Misunderstanding Guilt and Repentance
2 Corinthians 7 and “The difference between regret and repentance”
Context: Paul encourages the church at Corinth, even though they were less than a model church (2-4). He is encouraged by them according to a report from Titus (5-7). He exhorts them in his letter without apology, because the sting of his remarks caused godly grief, which led to repentance (8-9). What are the characteristics of godly grief?
- It produces repentance: Repentance is a change of direction brought about because of a change of heart. It is not enough to feel bad. It is not repentance when you just feel bad. Godly grief produces a change in intellect and the emotions and finally the will, the decision-making faculty. Repentance is a change in direction, not just a change in disposition.

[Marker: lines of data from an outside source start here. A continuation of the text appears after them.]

{"compound": "tetragonal Al2BiAs", "space_group": "I-42d", "system": "neutral aluminum vacancy", "method": "r2SCAN+rVV10", "M_tot(with vacancy) − M_tot(pristine) [Bohr magnetons]": 0.00}
{"compound": "VTe7S8O32", "space_group": "P1", "method": "DFT-r2SCAN", "remark": "the magnetic order is undecided", "magnetization M [μB per atom]": 0.02}
{"compound": "Cu3Au-type PaIr3", "method": "r2SCAN+rVV10", "computed bandgap [eV]": 0.00}
{"compound": "Ag24MnP24S23", "space_group": "P1", "method": "DFT-r2SCAN", "remark": "the magnetic order is undecided", "magnetization M [μB per atom]": 0.07}
{"compound": "orthorhombic W2Mo3Si3", "space_group": "Ibam", "system": "(101) surface plane", "method": "DFT-r2SCAN", "E_surf [J/m²]": 2.42}
{"compound": "ZnV2O4", "space_group": "Fd-3m", "method": "DFT-r2SCAN", "remark": "the magnetic order is undecided", "magnetization M [μB per atom]": 0.00}
{"compound": "Ca8Ta11NbO38", "space_group": "P2", "method": "r2SCANh", "formation energy per atom [eV per atom]": -3.19}
{"compound": "DyPdCd2", "space_group": "Cmcm", "method": "DFT-r2SCAN", "formation energy per atom [eV per atom]": -0.60}
{"compound": "tetragonal MgHgSe2", "space_group": "P-4m2", "method": "r2SCAN+rVV10", "shear modulus μ [GPa]": 14, "Young's modulus [GPa]": 40}
{"compound": "Ta2V3C4", "space_group": "C2/m", "method": "DFT-r2SCAN", "average volume per atom [Å³ per atom]": 10.8}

- It leads to salvation: The response of a convicted heart, a saved heart, is one of repentance. Repentance is a work that God does in us when we are saved and as we continue on living as the saved.
- It contains no regret. The salvation that God brings to his children is a regretless salvation. “The Kingdom of Heaven is regret-free. The truth is that the Triune God liberates us from past regrets. His will is being done. Bank on it. Neither your human limitations nor your sins hinder the good plans of your sovereign father.” There is hope in repentance brought about by God-centered grief. Man centered regret is different.
- Worldly sorrow brings death: There is no Christian hope at the end of regret. You are attempting to create your own personal purgatory where you can pay off your debt, but you never pay it off and you never find mercy. Repentance has been twisted and you are no longer thinking about the gospel.